**WHAT YOU NEED TO DO:**
From the entries below, retype only the lines from the one with "Ag3AsS4; P-43m; -; -; r2SCAN; -0.11" through the one with "tetragonal thallium bismuth", exactly as written.

**Stored items:**
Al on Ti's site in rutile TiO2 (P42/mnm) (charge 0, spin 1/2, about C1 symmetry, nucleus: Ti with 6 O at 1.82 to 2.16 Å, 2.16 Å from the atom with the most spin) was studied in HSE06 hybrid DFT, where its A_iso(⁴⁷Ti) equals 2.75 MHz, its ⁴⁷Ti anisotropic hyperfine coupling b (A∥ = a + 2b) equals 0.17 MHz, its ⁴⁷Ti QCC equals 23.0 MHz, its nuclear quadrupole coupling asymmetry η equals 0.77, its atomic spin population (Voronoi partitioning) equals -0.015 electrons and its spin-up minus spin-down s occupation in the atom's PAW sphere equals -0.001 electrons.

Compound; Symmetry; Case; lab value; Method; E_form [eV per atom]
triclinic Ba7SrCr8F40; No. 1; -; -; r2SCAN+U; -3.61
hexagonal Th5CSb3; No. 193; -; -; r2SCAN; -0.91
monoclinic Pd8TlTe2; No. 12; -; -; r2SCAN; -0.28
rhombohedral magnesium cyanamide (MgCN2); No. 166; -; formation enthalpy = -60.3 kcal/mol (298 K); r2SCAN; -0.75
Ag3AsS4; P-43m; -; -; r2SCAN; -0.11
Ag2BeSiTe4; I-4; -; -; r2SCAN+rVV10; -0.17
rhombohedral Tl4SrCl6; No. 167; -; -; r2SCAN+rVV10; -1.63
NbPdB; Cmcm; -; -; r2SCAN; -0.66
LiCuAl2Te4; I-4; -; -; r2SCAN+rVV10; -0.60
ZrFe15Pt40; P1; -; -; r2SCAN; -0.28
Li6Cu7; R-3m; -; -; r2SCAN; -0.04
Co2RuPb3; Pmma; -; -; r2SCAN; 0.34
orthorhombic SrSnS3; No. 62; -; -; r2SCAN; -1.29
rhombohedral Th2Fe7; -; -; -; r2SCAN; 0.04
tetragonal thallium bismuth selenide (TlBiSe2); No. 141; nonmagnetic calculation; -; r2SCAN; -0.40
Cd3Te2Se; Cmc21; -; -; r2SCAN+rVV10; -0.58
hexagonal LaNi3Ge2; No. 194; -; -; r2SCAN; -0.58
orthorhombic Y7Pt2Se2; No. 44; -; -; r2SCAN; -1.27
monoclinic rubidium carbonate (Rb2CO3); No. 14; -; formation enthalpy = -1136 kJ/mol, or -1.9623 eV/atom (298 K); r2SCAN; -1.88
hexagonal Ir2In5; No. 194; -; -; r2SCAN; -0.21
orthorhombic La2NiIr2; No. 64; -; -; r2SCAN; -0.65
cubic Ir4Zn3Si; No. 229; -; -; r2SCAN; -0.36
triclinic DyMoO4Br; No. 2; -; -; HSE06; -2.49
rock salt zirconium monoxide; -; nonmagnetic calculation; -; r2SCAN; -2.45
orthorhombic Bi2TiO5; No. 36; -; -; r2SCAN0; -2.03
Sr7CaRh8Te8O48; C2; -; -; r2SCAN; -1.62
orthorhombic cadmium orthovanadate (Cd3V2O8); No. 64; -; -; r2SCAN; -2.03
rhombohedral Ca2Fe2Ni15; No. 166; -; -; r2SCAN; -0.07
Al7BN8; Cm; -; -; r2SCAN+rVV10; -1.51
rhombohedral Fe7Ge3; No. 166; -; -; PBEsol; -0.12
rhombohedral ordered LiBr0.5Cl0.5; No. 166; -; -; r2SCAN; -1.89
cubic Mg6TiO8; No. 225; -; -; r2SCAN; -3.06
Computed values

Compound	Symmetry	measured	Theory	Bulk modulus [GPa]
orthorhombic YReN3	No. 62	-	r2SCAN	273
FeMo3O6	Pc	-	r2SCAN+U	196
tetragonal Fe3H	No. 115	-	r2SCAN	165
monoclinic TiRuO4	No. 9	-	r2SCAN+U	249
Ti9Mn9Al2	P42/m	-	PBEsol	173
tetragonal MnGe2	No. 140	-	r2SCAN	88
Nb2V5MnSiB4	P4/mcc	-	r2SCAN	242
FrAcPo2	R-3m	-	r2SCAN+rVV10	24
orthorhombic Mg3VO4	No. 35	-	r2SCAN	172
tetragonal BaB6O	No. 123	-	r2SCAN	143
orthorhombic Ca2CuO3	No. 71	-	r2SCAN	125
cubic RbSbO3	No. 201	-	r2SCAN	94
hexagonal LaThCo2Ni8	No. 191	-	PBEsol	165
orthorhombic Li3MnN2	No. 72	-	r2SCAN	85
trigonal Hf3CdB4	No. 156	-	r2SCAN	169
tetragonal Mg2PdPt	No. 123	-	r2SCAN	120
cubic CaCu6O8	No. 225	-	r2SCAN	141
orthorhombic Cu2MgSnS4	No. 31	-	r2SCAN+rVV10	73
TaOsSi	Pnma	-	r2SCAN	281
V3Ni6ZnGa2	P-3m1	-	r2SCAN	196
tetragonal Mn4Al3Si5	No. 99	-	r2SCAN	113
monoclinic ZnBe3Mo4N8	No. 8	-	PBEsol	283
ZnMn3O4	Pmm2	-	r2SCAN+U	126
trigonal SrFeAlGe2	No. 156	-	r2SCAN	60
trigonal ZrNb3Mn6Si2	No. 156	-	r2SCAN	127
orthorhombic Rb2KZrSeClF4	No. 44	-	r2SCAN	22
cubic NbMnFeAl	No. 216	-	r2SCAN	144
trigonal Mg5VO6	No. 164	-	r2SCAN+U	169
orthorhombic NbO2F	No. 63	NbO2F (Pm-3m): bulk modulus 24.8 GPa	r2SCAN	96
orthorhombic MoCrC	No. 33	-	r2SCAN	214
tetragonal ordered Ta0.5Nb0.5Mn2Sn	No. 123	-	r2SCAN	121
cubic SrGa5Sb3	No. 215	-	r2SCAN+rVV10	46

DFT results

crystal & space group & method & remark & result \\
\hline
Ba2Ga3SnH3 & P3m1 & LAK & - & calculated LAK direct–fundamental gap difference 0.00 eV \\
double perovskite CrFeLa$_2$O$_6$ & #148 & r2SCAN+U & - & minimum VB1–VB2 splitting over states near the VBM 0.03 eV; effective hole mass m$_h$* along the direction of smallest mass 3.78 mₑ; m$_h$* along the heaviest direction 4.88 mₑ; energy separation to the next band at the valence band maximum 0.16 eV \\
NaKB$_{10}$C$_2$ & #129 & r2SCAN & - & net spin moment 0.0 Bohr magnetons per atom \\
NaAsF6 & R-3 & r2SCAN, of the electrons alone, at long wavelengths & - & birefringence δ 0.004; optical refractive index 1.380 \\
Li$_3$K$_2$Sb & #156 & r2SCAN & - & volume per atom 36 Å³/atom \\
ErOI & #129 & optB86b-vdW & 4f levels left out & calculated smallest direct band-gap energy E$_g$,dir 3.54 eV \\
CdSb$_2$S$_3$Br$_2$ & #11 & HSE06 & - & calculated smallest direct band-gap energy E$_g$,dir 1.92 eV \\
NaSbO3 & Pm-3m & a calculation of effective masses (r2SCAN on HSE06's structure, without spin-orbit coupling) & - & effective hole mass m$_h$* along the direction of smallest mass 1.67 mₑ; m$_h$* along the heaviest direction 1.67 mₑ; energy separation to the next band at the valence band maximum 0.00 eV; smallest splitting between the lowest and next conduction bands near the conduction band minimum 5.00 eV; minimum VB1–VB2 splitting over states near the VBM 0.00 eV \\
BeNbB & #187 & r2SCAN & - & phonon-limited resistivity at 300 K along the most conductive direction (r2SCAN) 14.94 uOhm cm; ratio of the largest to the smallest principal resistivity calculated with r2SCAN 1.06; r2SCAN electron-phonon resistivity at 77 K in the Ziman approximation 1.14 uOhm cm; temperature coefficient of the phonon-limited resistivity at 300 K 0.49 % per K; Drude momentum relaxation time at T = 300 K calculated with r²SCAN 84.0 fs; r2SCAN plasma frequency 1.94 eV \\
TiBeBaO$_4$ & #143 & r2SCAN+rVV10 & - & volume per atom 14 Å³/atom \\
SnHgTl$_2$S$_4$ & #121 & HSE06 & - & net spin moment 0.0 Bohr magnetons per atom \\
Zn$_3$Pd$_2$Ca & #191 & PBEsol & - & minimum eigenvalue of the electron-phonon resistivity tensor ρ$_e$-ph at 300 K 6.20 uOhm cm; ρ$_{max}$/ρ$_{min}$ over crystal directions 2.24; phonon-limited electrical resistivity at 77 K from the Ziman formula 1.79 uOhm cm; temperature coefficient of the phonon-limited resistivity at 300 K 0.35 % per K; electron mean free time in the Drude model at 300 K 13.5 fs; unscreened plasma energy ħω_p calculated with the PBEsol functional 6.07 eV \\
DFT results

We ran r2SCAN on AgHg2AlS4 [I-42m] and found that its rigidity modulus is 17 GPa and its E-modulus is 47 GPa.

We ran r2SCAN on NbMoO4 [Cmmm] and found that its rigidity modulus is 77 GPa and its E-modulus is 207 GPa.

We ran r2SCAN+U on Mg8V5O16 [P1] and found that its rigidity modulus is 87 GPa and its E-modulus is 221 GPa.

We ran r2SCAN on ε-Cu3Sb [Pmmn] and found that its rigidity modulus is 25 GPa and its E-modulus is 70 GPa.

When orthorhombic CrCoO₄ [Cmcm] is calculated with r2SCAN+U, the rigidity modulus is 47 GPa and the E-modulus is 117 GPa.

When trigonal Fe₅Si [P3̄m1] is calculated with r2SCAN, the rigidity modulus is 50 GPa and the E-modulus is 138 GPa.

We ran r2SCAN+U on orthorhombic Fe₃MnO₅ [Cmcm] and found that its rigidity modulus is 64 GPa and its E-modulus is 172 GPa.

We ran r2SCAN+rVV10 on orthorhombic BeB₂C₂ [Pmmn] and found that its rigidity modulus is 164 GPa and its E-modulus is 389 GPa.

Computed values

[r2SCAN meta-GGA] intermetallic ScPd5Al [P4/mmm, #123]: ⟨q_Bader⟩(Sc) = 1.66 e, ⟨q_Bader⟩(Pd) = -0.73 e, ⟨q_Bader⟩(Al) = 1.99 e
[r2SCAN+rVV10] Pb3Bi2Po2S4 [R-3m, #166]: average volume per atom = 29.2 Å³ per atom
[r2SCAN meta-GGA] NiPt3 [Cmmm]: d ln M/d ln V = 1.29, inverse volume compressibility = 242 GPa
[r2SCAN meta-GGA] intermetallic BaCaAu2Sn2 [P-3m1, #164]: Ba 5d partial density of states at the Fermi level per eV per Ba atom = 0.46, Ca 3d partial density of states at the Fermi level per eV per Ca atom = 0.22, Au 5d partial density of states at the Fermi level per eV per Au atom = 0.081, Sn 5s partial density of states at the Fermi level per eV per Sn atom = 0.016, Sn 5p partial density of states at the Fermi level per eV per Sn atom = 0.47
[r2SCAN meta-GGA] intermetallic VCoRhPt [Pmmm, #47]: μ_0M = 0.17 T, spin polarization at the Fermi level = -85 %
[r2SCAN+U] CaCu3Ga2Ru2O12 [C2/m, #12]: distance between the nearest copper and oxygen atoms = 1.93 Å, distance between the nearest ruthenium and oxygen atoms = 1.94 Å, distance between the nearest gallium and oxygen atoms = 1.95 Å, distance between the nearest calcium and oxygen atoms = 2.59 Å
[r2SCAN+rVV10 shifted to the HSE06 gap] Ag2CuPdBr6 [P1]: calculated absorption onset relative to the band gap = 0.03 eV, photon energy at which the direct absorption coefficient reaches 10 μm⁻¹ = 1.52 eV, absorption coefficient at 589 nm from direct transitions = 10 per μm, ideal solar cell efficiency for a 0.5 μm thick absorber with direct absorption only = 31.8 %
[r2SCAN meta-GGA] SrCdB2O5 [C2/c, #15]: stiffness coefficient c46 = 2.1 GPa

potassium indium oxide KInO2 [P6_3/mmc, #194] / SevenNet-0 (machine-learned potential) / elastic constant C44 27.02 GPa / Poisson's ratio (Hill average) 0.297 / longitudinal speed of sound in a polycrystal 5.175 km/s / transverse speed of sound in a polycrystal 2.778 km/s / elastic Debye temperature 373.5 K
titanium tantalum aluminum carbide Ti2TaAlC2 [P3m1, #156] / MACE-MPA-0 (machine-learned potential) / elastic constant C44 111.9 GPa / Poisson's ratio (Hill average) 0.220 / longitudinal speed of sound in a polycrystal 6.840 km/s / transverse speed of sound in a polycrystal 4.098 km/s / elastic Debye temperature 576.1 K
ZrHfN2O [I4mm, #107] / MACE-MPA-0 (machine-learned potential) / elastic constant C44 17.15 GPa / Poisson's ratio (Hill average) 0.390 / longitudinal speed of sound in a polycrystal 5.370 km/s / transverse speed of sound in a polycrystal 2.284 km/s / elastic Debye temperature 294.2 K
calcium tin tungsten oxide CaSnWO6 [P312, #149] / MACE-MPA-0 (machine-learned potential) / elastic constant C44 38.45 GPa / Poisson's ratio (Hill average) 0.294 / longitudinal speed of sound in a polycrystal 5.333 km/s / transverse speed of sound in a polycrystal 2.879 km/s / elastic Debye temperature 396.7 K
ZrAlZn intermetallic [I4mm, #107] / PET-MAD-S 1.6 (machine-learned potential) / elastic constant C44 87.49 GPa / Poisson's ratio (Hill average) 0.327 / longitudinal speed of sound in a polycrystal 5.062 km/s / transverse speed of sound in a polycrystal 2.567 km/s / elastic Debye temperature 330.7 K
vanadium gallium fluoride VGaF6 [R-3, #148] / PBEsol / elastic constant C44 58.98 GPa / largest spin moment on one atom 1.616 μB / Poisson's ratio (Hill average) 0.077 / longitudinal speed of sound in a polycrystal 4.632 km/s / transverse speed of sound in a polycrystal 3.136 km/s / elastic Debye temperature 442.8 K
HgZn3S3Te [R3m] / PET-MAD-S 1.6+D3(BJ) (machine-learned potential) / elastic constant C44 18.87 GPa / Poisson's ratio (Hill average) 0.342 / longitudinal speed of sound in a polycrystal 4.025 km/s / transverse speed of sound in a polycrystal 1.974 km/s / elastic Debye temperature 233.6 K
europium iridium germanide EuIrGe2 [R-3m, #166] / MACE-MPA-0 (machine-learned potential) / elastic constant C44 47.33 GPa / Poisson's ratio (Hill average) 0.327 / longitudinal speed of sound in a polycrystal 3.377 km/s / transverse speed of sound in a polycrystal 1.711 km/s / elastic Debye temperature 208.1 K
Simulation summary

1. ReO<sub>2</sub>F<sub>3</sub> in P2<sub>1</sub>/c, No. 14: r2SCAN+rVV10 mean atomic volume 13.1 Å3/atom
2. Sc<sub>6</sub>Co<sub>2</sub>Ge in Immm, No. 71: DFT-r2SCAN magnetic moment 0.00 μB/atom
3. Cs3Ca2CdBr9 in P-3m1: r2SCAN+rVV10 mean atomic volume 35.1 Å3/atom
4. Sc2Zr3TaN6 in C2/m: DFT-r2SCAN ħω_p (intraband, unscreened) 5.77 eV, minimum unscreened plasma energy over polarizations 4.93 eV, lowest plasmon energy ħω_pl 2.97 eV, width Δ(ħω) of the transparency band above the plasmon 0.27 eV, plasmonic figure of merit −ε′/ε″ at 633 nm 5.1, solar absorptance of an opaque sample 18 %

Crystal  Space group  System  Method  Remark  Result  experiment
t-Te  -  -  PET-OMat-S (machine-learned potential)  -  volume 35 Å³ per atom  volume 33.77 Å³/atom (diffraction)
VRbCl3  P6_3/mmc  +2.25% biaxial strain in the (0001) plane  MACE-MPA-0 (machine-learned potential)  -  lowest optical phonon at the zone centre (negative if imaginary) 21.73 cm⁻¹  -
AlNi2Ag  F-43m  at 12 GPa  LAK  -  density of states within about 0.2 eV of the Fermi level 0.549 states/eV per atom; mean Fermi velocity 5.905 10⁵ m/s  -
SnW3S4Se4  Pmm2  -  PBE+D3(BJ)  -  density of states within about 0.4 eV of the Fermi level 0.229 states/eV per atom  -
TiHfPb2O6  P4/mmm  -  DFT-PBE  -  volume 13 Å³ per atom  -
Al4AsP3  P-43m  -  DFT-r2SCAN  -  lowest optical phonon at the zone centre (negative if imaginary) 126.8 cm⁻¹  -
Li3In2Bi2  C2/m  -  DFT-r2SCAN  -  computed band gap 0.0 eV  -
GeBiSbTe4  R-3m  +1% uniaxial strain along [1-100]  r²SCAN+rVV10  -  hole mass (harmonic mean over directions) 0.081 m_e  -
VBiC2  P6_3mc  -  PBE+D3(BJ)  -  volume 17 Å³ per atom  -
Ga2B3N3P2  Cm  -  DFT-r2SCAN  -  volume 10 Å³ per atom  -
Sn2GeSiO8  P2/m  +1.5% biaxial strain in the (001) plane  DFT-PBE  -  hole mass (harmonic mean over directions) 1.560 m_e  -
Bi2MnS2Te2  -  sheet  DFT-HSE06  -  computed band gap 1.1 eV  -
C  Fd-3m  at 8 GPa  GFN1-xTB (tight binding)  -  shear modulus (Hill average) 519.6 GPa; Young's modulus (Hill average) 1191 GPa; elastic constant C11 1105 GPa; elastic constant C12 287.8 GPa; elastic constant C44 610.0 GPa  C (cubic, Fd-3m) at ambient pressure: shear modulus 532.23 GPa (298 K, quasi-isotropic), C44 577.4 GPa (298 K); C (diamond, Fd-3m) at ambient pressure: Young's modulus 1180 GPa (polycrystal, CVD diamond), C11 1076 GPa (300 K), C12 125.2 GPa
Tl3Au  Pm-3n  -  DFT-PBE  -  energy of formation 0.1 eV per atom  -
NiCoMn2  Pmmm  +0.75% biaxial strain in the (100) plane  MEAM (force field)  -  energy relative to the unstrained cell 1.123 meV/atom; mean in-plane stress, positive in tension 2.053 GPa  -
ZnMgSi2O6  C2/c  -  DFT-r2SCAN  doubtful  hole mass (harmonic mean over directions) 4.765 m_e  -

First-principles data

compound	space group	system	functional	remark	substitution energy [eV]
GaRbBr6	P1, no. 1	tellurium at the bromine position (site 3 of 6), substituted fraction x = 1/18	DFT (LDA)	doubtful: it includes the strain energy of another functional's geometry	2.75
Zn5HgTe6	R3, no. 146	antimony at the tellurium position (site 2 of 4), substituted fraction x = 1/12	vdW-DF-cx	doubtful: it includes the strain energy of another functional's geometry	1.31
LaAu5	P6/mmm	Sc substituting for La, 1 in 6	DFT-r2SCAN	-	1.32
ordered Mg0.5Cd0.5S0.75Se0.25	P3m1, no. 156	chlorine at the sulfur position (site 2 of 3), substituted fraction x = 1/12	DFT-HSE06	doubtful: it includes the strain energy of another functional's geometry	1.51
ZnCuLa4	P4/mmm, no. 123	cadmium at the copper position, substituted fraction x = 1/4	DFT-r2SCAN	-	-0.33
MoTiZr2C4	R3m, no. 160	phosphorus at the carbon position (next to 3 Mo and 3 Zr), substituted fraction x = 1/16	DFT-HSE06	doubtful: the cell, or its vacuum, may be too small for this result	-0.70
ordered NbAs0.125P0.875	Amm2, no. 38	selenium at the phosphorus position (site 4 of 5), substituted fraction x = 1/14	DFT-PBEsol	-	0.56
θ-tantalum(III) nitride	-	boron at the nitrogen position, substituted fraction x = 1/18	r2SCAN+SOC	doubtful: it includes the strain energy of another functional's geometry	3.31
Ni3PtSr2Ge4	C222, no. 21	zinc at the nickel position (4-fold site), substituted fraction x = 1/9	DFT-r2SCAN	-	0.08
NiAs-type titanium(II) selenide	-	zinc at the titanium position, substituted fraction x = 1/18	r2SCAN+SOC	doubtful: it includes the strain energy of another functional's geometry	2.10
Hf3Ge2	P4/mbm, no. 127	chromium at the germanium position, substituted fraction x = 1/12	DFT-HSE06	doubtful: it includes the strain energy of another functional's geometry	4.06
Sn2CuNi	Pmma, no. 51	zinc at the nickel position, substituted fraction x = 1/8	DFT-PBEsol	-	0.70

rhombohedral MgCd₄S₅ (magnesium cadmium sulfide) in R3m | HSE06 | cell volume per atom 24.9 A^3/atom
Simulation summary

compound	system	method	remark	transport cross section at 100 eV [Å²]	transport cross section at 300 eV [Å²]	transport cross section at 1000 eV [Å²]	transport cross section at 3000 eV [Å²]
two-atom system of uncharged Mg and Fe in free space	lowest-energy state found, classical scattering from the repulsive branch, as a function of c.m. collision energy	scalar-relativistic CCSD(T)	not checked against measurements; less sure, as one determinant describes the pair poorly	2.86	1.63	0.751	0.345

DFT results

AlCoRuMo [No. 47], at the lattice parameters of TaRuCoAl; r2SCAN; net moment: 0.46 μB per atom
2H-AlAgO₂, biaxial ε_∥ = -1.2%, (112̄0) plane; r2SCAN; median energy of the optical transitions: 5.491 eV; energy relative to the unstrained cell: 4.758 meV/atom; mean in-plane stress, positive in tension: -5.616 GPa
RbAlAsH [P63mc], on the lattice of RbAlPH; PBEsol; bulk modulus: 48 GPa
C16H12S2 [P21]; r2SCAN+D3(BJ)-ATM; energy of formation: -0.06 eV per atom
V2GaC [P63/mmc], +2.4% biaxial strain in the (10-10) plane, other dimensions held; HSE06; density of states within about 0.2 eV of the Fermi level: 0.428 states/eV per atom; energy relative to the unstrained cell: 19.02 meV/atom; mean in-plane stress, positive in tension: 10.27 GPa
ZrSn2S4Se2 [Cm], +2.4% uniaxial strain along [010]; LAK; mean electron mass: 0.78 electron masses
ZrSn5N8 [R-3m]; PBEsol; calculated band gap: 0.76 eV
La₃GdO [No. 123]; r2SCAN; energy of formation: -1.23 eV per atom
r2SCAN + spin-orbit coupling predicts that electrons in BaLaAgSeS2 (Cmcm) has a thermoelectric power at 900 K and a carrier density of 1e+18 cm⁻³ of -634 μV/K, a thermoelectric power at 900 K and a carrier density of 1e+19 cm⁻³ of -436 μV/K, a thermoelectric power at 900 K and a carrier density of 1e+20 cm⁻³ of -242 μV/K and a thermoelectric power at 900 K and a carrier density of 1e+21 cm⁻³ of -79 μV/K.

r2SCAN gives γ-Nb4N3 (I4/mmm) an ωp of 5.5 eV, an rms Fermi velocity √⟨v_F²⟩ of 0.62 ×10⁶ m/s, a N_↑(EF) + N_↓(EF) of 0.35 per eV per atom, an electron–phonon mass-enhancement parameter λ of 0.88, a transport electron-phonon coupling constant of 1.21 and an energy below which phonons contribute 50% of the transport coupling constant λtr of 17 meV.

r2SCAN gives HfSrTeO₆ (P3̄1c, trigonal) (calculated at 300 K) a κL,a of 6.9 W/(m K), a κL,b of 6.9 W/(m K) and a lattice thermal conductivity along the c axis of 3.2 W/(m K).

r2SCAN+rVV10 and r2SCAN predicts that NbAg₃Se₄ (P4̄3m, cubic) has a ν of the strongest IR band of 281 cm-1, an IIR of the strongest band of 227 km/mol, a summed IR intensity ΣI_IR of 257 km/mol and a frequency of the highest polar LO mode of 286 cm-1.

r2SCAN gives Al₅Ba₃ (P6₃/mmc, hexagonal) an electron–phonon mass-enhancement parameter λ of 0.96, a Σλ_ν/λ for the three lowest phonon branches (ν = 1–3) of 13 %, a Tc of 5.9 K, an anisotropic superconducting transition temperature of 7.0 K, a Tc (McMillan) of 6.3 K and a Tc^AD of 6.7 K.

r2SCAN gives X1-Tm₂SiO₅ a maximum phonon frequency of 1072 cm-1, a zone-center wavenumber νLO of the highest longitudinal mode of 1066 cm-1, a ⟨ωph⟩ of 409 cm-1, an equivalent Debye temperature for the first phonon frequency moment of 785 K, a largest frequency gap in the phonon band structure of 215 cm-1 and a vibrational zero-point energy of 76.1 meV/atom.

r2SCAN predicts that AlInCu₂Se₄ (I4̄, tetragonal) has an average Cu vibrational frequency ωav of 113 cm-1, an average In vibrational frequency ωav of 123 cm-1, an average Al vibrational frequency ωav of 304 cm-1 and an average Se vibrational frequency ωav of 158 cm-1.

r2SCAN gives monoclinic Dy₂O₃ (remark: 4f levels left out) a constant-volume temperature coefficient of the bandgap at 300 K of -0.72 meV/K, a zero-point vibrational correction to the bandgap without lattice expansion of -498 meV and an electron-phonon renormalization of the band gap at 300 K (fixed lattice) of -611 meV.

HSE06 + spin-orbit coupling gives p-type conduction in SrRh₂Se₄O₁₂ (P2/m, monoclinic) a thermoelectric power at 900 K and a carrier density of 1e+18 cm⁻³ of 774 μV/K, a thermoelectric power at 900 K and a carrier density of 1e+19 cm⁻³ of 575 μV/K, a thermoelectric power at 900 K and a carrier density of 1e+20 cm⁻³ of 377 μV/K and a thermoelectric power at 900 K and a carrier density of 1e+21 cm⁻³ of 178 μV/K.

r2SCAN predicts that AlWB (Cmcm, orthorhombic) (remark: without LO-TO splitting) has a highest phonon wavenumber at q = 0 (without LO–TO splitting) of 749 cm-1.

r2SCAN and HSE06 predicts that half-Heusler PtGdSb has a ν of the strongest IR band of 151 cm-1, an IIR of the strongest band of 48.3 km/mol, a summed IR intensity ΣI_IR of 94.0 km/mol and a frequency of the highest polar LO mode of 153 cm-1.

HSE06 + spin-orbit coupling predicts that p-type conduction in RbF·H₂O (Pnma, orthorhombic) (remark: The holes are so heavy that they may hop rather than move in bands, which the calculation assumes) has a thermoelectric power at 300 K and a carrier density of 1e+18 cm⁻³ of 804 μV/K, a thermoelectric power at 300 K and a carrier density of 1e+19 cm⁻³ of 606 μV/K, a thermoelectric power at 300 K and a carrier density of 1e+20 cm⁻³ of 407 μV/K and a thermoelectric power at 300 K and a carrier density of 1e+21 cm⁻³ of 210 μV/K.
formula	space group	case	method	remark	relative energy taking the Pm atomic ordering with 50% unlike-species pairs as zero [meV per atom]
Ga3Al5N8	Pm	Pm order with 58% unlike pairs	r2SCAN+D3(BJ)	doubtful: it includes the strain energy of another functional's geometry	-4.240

**EXERCISE ANSWER:**
Ag3AsS4; P-43m; -; -; r2SCAN; -0.11
Ag2BeSiTe4; I-4; -; -; r2SCAN+rVV10; -0.17
rhombohedral Tl4SrCl6; No. 167; -; -; r2SCAN+rVV10; -1.63
NbPdB; Cmcm; -; -; r2SCAN; -0.66
LiCuAl2Te4; I-4; -; -; r2SCAN+rVV10; -0.60
ZrFe15Pt40; P1; -; -; r2SCAN; -0.28
Li6Cu7; R-3m; -; -; r2SCAN; -0.04
Co2RuPb3; Pmma; -; -; r2SCAN; 0.34
orthorhombic SrSnS3; No. 62; -; -; r2SCAN; -1.29
rhombohedral Th2Fe7; -; -; -; r2SCAN; 0.04
tetragonal thallium bismuth selenide (TlBiSe2); No. 141; nonmagnetic calculation; -; r2SCAN; -0.40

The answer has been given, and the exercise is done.